Handle an Exploding Gradient
In this mock interview, Angie asks Raj (MLE @ Snapchat) to explain “how he’d handle an exploding gradient.” Below is a supplemental written solution that shows how to approach the question.
Answer
An exploding gradient occurs because of backpropagation in a neural network, specifically when there are successive layers in a network for which the gradients must be computed. Typically those are calculated with the chain rule, which involves multiplications of many different gradients. One way of handling it is to clip the gradients at a certain threshold, which is a brute-force technique.
You could also use what's become a lot more common in the past few years, which is batch normalization. This technique uses a type of normalization after a particular layer or activation and then takes the mean and standard deviation, based on the batch of examples. This can help scale the gradients to more reasonable, stable values.

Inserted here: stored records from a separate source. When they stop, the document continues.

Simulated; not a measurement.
{"formula": "CuAlBr4", "space_group": "P-42c", "property": "point defect", "of": {"defect": "Mg on Al's site"}, "method": {"name": "r²SCAN+rVV10 supercell at one k-point, searched from several starting structures in PBEsol, corrected for its size, and set against HSE06's band edges", "program": "VASP 6.6.1, with our DFT code for the band edges and the permittivity, and pydefect 0.10.1 for the correction", "known_error": "Twenty-four acceptors' levels were 0.26 eV from measured ones on average, and mostly too deep, and localised holes were up to 0.8 eV too deep; formation energies were 0.5 eV off for Schottky and Frenkel pairs, nearly all in halides, and a like calculation of neutral oxygen vacancies was 0.8 eV off."}, "notes": ["Charges from +1 to −1 were calculated, in a supercell of 48 atoms whose images lie 11.2 Å apart. There, at one mean-value k-point, away from Γ, VASP relaxed nine defect structures with PBEsol, and then, with r²SCAN+rVV10, the best at each charge that the defect held. A relaxation stops, often at its first step in the second functional, once it is predicted to gain under 4 meV more in the first or 8 meV in the second, and that gain is counted. One that runs out of steps may have up to 50 meV left. The size correction (after Kumagai and Oba) uses a static permittivity of 4.6 to 5.6 by axis.", "The remaining notes are on the crystal's structure and ground state.", "r²SCAN+rVV10 puts Cu's and Ag's filled d levels too high, so such a compound's gap is typically 1 to 2 eV too narrow, and can close."], "caution": "Some of these results are doubtful; see the notes after them.", "values": {"host_band_gap_eV": 3.99, "stable_charges": [0, -1], "further_charges_may_be_stable": true, "transition_levels": [{"charges": "0/-1", "above_valence_band_eV": 1.1, "below_conduction_band_eV": 2.89, "kind": "hole localised at the defect"}], "formation_energy_with_fermi_level_at_valence_band_top_eV": {"0": 1.27, "-1": 2.37}, "formation_energy_with_fermi_level_in_mid_gap_eV": 0.37, "growth_for_these_energies": {"chemical_potentials_from_elements_at_0_K_eV": {"Mg": -3.58, "Al": -2.62}, "in_equilibrium_with": ["elemental Cu", "solid AlBr₃ (structure by analogy)", "solid MgAl₂Br₈ (structure by analogy)"]}, "unpaired_electrons": {"0": 1, "-1": 0}, "capture_of_a_carrier": {"charge_before": 0, "captures": "electron", "zero_phonon_line_eV": 2.89, "relaxation_energy_eV": 0.24, "mean_phonon_energy_meV": 34, "huang_rhys_factor": 6.9, "classical_barrier_to_nonradiative_capture_eV": 7.42, "emission_peak_if_radiative_eV": 2.65, "emission_width_at_300_K_eV": 0.28}}, "structure": {"cell": {"a": 5.617, "c": 10.573}, "sites": [["Cu", "2e", 0, 0, 0], ["Al", "2b", 0.5, 0, 0.25], ["Br", "8n", 0.2479, 0.265, 0.6267]], "relaxed_in": "r²SCAN+rVV10", "starting_structure": "a measured one from the Crystallography Open Database"}, "ground_state": {"method": "r²SCAN+rVV10", "program": "our DFT code", "energy_above_hull_meV_per_atom": 0, "magnetic_order": "none"}, "notes_on_the_results": {"notes": ["Aligned by the mean electrostatic potential, HSE06's valence-band top lies 1.06 eV below r²SCAN+rVV10's, and its conduction-band bottom 0.22 eV above r²SCAN+rVV10's, whose gap is 2.70 eV with the supercell's settings. Unless it is said below, a deep level stays put while those edges move, so its depth changes by that edge's shift.", "At the level (0/−1) the hole is localised on a single Cu (one with 4 Br neighbours). Its energy is taken from the orbital that it empties, in the distorted cell with that orbital filled, since r²SCAN would spread it out, and moves with the valence-band top from r²SCAN to HSE06. It isn't known whether the defect can turn positive, since no starting structure put a second hole into the first one's distortion.", "At a charge of −1, it has 4 Br at 2.48 Å, where Al had 4 Br at 2.32 Å. At a charge of 0 the defect has the localised hole. 79% of its orbital is on one Cu, with 7% on one Br nearby. The Cu's 4 bonds to Br, of 2.37 to 2.47 Å, change by between −0.03 and +0.01 Å.", "By these energies the crystal can't form from Br₂ at 1000 K and 1 bar (−1.08 eV for Br), so the growth that needs the least of that gas is taken, whether or not it is the best.", "At a charge of 0 the defect can capture an electron from the conduction-band bottom, which frees 2.89 eV. The atoms then move, by 3.4 amu^½ Å in mass-weighted distance, and give 0.24 eV to phonons, so the emission peaks at 2.65 eV. Of that relaxation, 0.12 eV is the correction for the cell's size, mostly for the ions' polarisation beyond it. The motion and its forces are only those within the cell. By the forces that set off that motion, the phonons' mean energy is 34 meV, and so the Huang–Rhys factor is 6.9. That makes the band 0.21 eV wide at half its height in the cold, and 0.28 eV at 300 K. The two states' parabolas cross 7.4 eV up, which is the classical barrier to capture without light. Any error in HSE06's gap passes into these energies. Stiff modes rule the phonons' mean energy, so the Huang–Rhys factor is a lower bound. In our tests in GaN, this method's emission peaks were 0.15 to 0.9 eV too low.", "With the Fermi level less than 1.62 eV below the conduction-band bottom its energy is below zero, so it would form until it had pushed the Fermi level back.", "Only the nearest neighbours are listed, so longer bonds may be left out. HSE06 often makes so wide a gap too narrow, by a few tenths of an eV or, in the widest, by over 2 eV, so levels may lie further from one edge or both than is given, and one just inside the true gap may be missed. The edges' error also passes into the formation energies of charged states, and of those with a shallow or localised carrier."]}, "run_times": {"this_property": ["Our DFT code, r²SCAN single point, 2 runs (12 atoms): 8 s (36 k-points) and 15 s (128 k-points) on 4 vCPUs (AMD EPYC).", "Our DFT code, r²SCAN single point with band energies, 3 runs (12 atoms): from 6 s (36 k-points, bands at 6 k-points) to 17 s (36 k-points, bands at 43 k-points) on 4 vCPUs (AMD EPYC), summing to 37 s.", "Our DFT code, HSE06 single point with band energies (12 atoms, 32 k-points, bands at 1 k-point): 52 s on 16 vCPUs (AMD EPYC).", "Our DFT code, r²SCAN DFPT Γ-point phonons, permittivity and Born charges with their ground state (12 atoms, 75 k-points, further k-points of its own for the field's response): 38 s on 16 vCPUs (AMD EPYC).", "pydefect, finite-size charge corrections, 13 runs: 1 to 2 s each on 4 vCPUs, summing to 25 s.", "Its runs, timed or not, include those on the perfect crystal, and any on an element, but not those behind its hull of competing phases."]}}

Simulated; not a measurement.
{"formula": "SbAsP2", "space_group": "Cm", "property": "one free layer's structure and bands, and the energy to peel it off the crystal", "method": {"name": "r²SCAN+rVV10, with HSE06 for the gap that is marked so", "program": "dft", "known_error": "In our tests its exfoliation energies lay within the wide scatter of measurements for three crystals and 35% under the one measurement for a fourth, the gaps of 11 monolayers were on average a fifth narrower than tunnelling spectra give on a substrate (which itself narrows them), and the ionisation energies of three dichalcogenides were within 0.15 eV of the usual values on a substrate, so that with the narrow gaps their affinities came out 0.4 to 0.6 eV too large, while wide-gap BN's ionisation energy was 1.5 eV too small. Those tests were all without HSE06."}, "notes": ["A layer's two faces differ, and the crystal's layers all point one way, so the free layer's energy includes that of the field across it, which the crystal lacks.", "X lies along the layer's a, and Y along its b.", "The layer is polar, so its ionisation energies and affinities are for its lower face and then its upper one, by the heights in its structure.", "The layer's other figures leave out spin–orbit coupling.", "The layer was relaxed with about 14 Å of vacuum between its images, keeping its symmetry, and wasn't tested for distortions or unstable vibrations. Its cell is converged to about 0.3% by its stress, with any steps made between relaxations in fixed cells.", "The space group and the ground state are the bulk crystal's, as are the sizes of the errors in the later notes, though their warnings about the method hold for the layer too."], "caution": "Some of these results are doubtful; see the notes after them.", "structure": {"free_layer": {"layer_group_in_its_standard_setting": "pm11", "cell": {"a": 3.623, "b": 4.672, "gamma": 90.0}, "columns": ["element", "x", "y", "height_Å"], "atoms": [["Sb", 0.0, 0.186, -1.278], ["As", 0.0, 0.3721, 1.278], ["P", 0.5, 0.8136, -0.949], ["P", 0.5, 0.7054, 1.189]], "relaxed_in": "r²SCAN+rVV10"}, "bulk_crystal": {"cell": {"a": 11.224, "b": 3.666, "c": 4.533, "beta": 91.51}, "sites": [["Sb", "2a", 0, 0, 0], ["As", "2a", 0.2317, 0, 0.1912], ["P", "2a", 0.5307, 0, 0.6198], ["P", "2a", 0.7229, 0, 0.5332]], "relaxed_in": "r²SCAN+rVV10", "starting_structure": "a calculated one from the Alexandria database"}}, "values": {"exfoliation_energy_meV_per_Å2": 28.2, "exfoliation_energy_meV_per_atom": 117, "layer_band_gap_eV": 0.89, "layer_gap_is_direct": false, "layer_least_direct_gap_eV": 1.14, "layer_valence_top_at": "a point 0.7 of the way from Γ to Y", "layer_conduction_bottom_at": "Γ", "layer_band_gap_hse06_eV": 1.28, "layer_band_gap_with_spin_orbit_eV": 0.88, "layer_ionisation_energy_eV": [4.62, 5.03], "layer_electron_affinity_eV": [3.72, 4.13], "layer_step_in_vacuum_level_eV": 0.41, "layer_magnetic_order": "none", "layer_thickness_between_outermost_nuclei_Å": 2.56, "layer_strain_when_freed_percent": {"least": -1.2, "greatest": 3.1}, "layer_spacing_in_the_crystal_Å": 5.61, "shortest_contact_between_layers_Å": 3.65}, "ground_state": {"method": "r²SCAN+rVV10", "program": "dft", "energy_above_hull_meV_per_atom": 69, "magnetic_order": "none"}, "notes_on_the_results": {"notes": ["Where the edges lie is less sure than the gap, since other valleys may come close.", "In HSE06, by the DFT code, at the same positions and without spin–orbit coupling or a dipole correction, the layer's gap is 1.28 eV, indirect by 0.29 eV. The crystal's gap in HSE06 is 0.41 eV.", "In the DFT code's r²SCAN+rVV10, with no dipole correction, the layer's gap is 0.88 eV with spin–orbit coupling and 0.90 eV without.", "The shortest contact between the crystal's layers is Sb–As, which may be partly a chemical bond, unlike those in the van der Waals crystals of our tests.", "The remaining notes are on the crystal's structure and ground state.", "In r²SCAN+rVV10, a gap as narrow as this crystal's is often half the real one, or less."]}, "run_times": {"this_property": ["r²SCAN+rVV10 single point, 9 runs (4 atoms): from 7 s (35 k-points, cell with vacuum) to 25 s (441 k-points) on 4 vCPUs (AMD EPYC), summing to 2.2 min.", "r²SCAN+rVV10 relaxation in a fixed cell, 5 runs (4 atoms, 63 k-points, cell with vacuum): from 13 s (5 steps) to 16 s (6 steps) on 4 vCPUs (AMD EPYC), summing to 72 s.", "r²SCAN+rVV10 single point with band energies, 4 runs (4 atoms, 35 k-points, cell with vacuum): from 8 s (bands at 16 k-points) to 18 s (bands at 119 k-points) on 4 vCPUs (AMD EPYC), summing to 51 s.", "HSE06 single point with band energies, 2 runs (4 atoms): 16 s (60 k-points, bands at 6 k-points) and 16 s (162 k-points, bands at 11 k-points) on 16 vCPUs (AMD EPYC).", "HSE06 single point with band energies, 3 runs (4 atoms, 162 k-points): from 18 s (bands at 5 k-points) to 21 s (bands at 6 k-points) on 16 vCPUs (AMD EPYC), summing to 59 s.", "r²SCAN+rVV10+SOC single point with band energies (4 atoms, 40 k-points, bands at 15 k-points, cell with vacuum): 9 s on 16 vCPUs (AMD EPYC).", "Together these used 44 vCPU-minutes."]}}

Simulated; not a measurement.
{"formula": "NiCu", "space_group": "Pnma", "property": "relaxed structure and formation energy", "method": {"name": "r²SCAN", "program": "dft", "known_error": "On magnetic metals in our tests, it missed measured formation enthalpies by 0.08 eV per atom and volumes by 2% on average. Its competing phases and elements may have used any of our builds. Put on one zero, their energies agreed within 0.13 meV per atom in nine of ten, but about one magnetic run in fifty ended in another state."}, "notes": ["A learned potential took the relaxation's first steps, and DFT finished it. No distortion of lower symmetry was looked for, except any that an order of spins or orbitals brings, so the crystal may be unstable against one.", "The hull is built from a list of measured and predicted phases of these elements, in the same method. Most of those were relaxed by a learned potential and then loosely by DFT, which in a few left the potential's cell as it was.", "In our tests the cohesive energies of 22 transition metals missed by 0.4 eV per atom on average, and a compound carries its elements' errors in proportion.", "The states at the Fermi level are averaged over about 0.1 eV.", "The formation energy is relative to ferromagnetic fcc Ni and fcc Cu.", "r²SCAN can give a metal moments that are too large, or that the real one lacks, and can choose the wrong order."], "caution": "Some of these results are doubtful; see the notes after them.", "values": {"formation_energy_eV_per_atom": 0.079, "energy_above_hull_meV_per_atom": 79, "cohesive_energy_eV_per_atom": 4.19, "band_gap_eV": 0.0, "states_at_fermi_level_per_eV_per_atom": 1.2, "unenhanced_sommerfeld_coefficient_mJ_per_K2_per_mol_of_atoms": 2.83, "density_g_per_cm3": 9.27, "volume_Å3_per_atom": 10.95, "magnetic_order": "ferromagnetic", "kind_of_order_is_decided_in_this_method": false, "net_moment_μB_per_formula_unit": 0.47, "dimensions_of_bonding": 3, "is_polar": false, "nearest_neighbours_Å": {"Ni–Cu": 2.46}, "neighbours": {"Ni": "8 Cu at 2.46 to 2.52 Å and 4 Ni (2 at 2.48 and 2 at 2.49 Å) [anticuboctahedron]", "Cu": "8 Ni at 2.46 to 2.52 Å and 4 Cu (2 at 2.48 and 2 at 2.50 Å) [anticuboctahedron]"}, "lowest_mixture_of_other_formulas": [{"formula": "Cu", "share_of_atoms": 0.5}, {"formula": "Ni", "share_of_atoms": 0.5}], "energy_above_that_mixture_meV_per_atom": 79}, "structure": {"cell": {"a": 4.276, "b": 4.096, "c": 5.002}, "sites": [["Ni", "4c", 0.0765, 0.25, 0.1252], ["Cu", "4c", 0.0804, 0.25, 0.6253]], "relaxed_in": "r²SCAN", "before_relaxation": {"source": "a calculated one from the Alexandria database", "space_group": "Pnma", "cell": {"a": 4.339, "b": 4.145, "c": 5.048}, "sites": [["Ni", "4c", 0.0783, 0.25, 0.1255], ["Cu", "4c", 0.0828, 0.25, 0.6251]]}}, "notes_on_the_results": {"notes": ["Another structure of this formula, one from the Materials Project in space group R-3m, lies 40 meV per atom below the crystal. That structure has a formation energy of 0.039 eV per atom and 10.9 Å³ per atom, and is listed with 2 atoms in its primitive cell. On its own mesh of k-points, that structure's gap is zero in r²SCAN.", "The magnetic order is undecided, since the lowest states are too close to rank with confidence."]}, "run_times": {"relaxation_and_ground_state": ["The learned potential PET-OMat, first guess at the structure, which DFT may not use (8 atoms): 11 s on 4 vCPUs (AMD EPYC).", "r²SCAN single point, 7 runs (8 atoms): from 10 s (490 k-points, light settings) to 61 s (490 k-points, spin-polarised, light settings) on 4 vCPUs (AMD EPYC), summing to 3.0 min.", "r²SCAN single point, 10 runs (spin-polarised): from 14 s (8 atoms, 490 k-points, light settings) to 34 s (16 atoms, 252 k-points, light settings) on 16 vCPUs (AMD EPYC), summing to 3.9 min.", "r²SCAN relaxation, 3 runs (spin-polarised): from 20 s (8 atoms, 420 k-points, 6 steps) to 28 s (16 atoms, 240 k-points, 5 steps) on 16 vCPUs (AMD EPYC), summing to 73 s.", "r²SCAN single point (8 atoms, 490 k-points, spin-polarised, light settings): 11 min on 4 vCPUs (AMD EPYC).", "r²SCAN single point, 5 runs (16 atoms, spin-polarised, light settings): from 58 s to 4.2 min (both of those: 252 k-points) on 16 vCPUs (AMD EPYC), summing to 14 min.", "r²SCAN single point with band energies (8 atoms, 1,008 k-points, bands at 408 k-points, spin-polarised): 24 s on 16 vCPUs (AMD EPYC).", "Together these used 6.2 vCPU-hours."]}}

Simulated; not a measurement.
{"formula": "Mn3Sn", "space_group": "P6_3/mmc", "property": "dilute substitutional solute", "of": {"solute": "P"}, "method": {"name": "r²SCAN supercell, relaxed in a fixed cell and corrected for its strain", "program": "dft", "known_error": "In pure non-magnetic metals, plain r²SCAN missed 22 measured heats of solution by 0.13 eV on average and up to 0.5, 32 changes of volume by 0.6 Å³ and up to 3.8, with transition metals' the worst, and 18 bindings with a vacancy by 0.07 eV and up to 0.2, and all three heats at saturation were 0.3 to 0.7 eV too high; no compound was checked; no magnet was checked in this functional."}, "notes": ["One atom of P took the place of one of Mn or Sn in an antiferromagnetic supercell of 64 atoms that repeats every 10.9 Å, and the atoms were relaxed in the fixed cell. Each of six unlike sites was calculated.", "No site between the atoms was calculated. Each relaxation kept its starting symmetry, so a lower form with less would have been missed. Zero-point motion and the entropy of vibrations are left out.", "The values leave out spin–orbit coupling.", "The remaining notes are on the crystal's structure and ground state.", "A real form can lie above another if it is made at high pressure or temperature. DFT can also misrank two forms, as r²SCAN puts rutile above anatase, and hcp Co above bcc.", "r²SCAN can give a metal moments that are too large, or that the real one lacks, and can choose the wrong order.", "r²SCAN's large moments on Mn made several metals' volumes over 5% too large in our tests."], "caution": "The crystal's structure or ground state is in some doubt; see the notes after the results.", "structure": {"cell": {"a": 5.744, "c": 4.621}, "sites": [["Mn", "6h", 0.8381, 0.6762, 0.25], ["Sn", "2c", "1/3", "2/3", 0.25]], "relaxed_in": "r²SCAN", "starting_structure": "a measured one from the Crystallography Open Database"}, "values": {"replaces": "Mn", "heat_of_solution_from_its_element_eV": -0.19, "chemical_potential_of_the_replaced_atom_for_that_heat_from_its_element_eV": 0.0, "heat_of_solution_at_saturation_eV": 1.47, "change_of_volume_Å3_per_solute_atom": 2.2}, "ground_state": {"method": "r²SCAN", "program": "dft", "energy_above_hull_meV_per_atom": 17, "magnetic_order": "antiferromagnetic"}, "notes_on_the_results": {"notes": ["Its heat of solution on Mn is −0.19 eV, counted from black P (space group Cmce; measured enthalpies start from red P or else from white P, which lies higher), so dissolving it gives off heat. That is for the growth of the host that favours the solute most, with a chemical potential, counted from the element at 0 K, of 0.00 eV for Mn, in equilibrium with solid Mn₃Sn₂ from the Materials Project. It would be −0.18 eV on Mn, −0.14 eV on Sn, −0.12 eV on Sn, −0.03 eV on Mn and 0.41 eV on Mn, in the growth that favours each. At saturation the heat on Mn is 1.47 eV, with chemical potentials, counted from the elements at 0 K, of −1.66 eV for P and 0.00 eV for Mn, in equilibrium with solid Mn₃Sn₂ from the Materials Project and solid Mn₂P (structure by analogy). The higher that is, the less dissolves.", "Relaxing moves the nearest atoms: 8 Mn by between 0.15 Å inwards and 0.25 Å outwards; 4 Sn by up to 0.11 Å outwards. By the cell's stress and the host's bulk modulus, each atom of P would swell the crystal by 2.2 Å³, or 13% of a mean atom's volume. The P has next to no moment.", "The remaining notes are on the crystal's structure and ground state.", "The crystal lies 17 meV per atom above another structure of this formula, one built by analogy with a form of Ni₃Sn, in space group Pm-3m.", "A non-collinear magnetic order, of which none was calculated, is likely to be lower.", "In its magnetic order, a distortion strains the crystal by up to 0.4% and shifts atoms by up to 0.04 Å, which is averaged out in the structure that is given."]}, "run_times": {"this_property": ["Choice of a supercell: 2 s on 16 vCPUs (Intel Xeon).", "r²SCAN single point, 8 runs (spin-polarised): from 65 s (16 atoms, 756 k-points) to 8.8 min (64 atoms, 189 k-points) on 16 vCPUs (AMD EPYC), summing to 40 min.", "r²SCAN single point (64 atoms, 189 k-points, spin-polarised): 6.8 min on 32 vCPUs (AMD EPYC).", "r²SCAN relaxation in a fixed cell, 12 runs (64 atoms, 16 k-points, spin-polarised): from 94 s (4 steps) to 8.8 min (8 steps) on 16 vCPUs, summing to 42 min.", "Together these used 25 vCPU-hours.", "Its runs, timed or not, include those on the perfect crystal, but not any shared ones behind its elements' energies and its competing phases."]}}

You can also change your architecture or choose your architecture to help mitigate these exploding gradients. You could directly reduce the number of hidden layers, which will therefore reduce the amount of multiplications that need to happen for the chain rule.
You could also choose architectures, for example, the transformer with skip connections, which are basically pathways from certain layers to layers further down in the network, rather than the layer that directly follows it. That gives the network a pathway for the gradient to follow without having to pass through several consecutive layers. This can definitely help mitigate the exploding gradient problem.”
What makes this answer effective
The answer correctly identifies the reasoning behind the exploding gradient. It explicitly mentions the chain rule as the reason for the multiplications of large gradients, which result in exponentially large gradients when doing backpropagation. It also offers multiple ways of handling the exploding gradient, including batch normalization, gradient clipping, and utilizing a different architecture.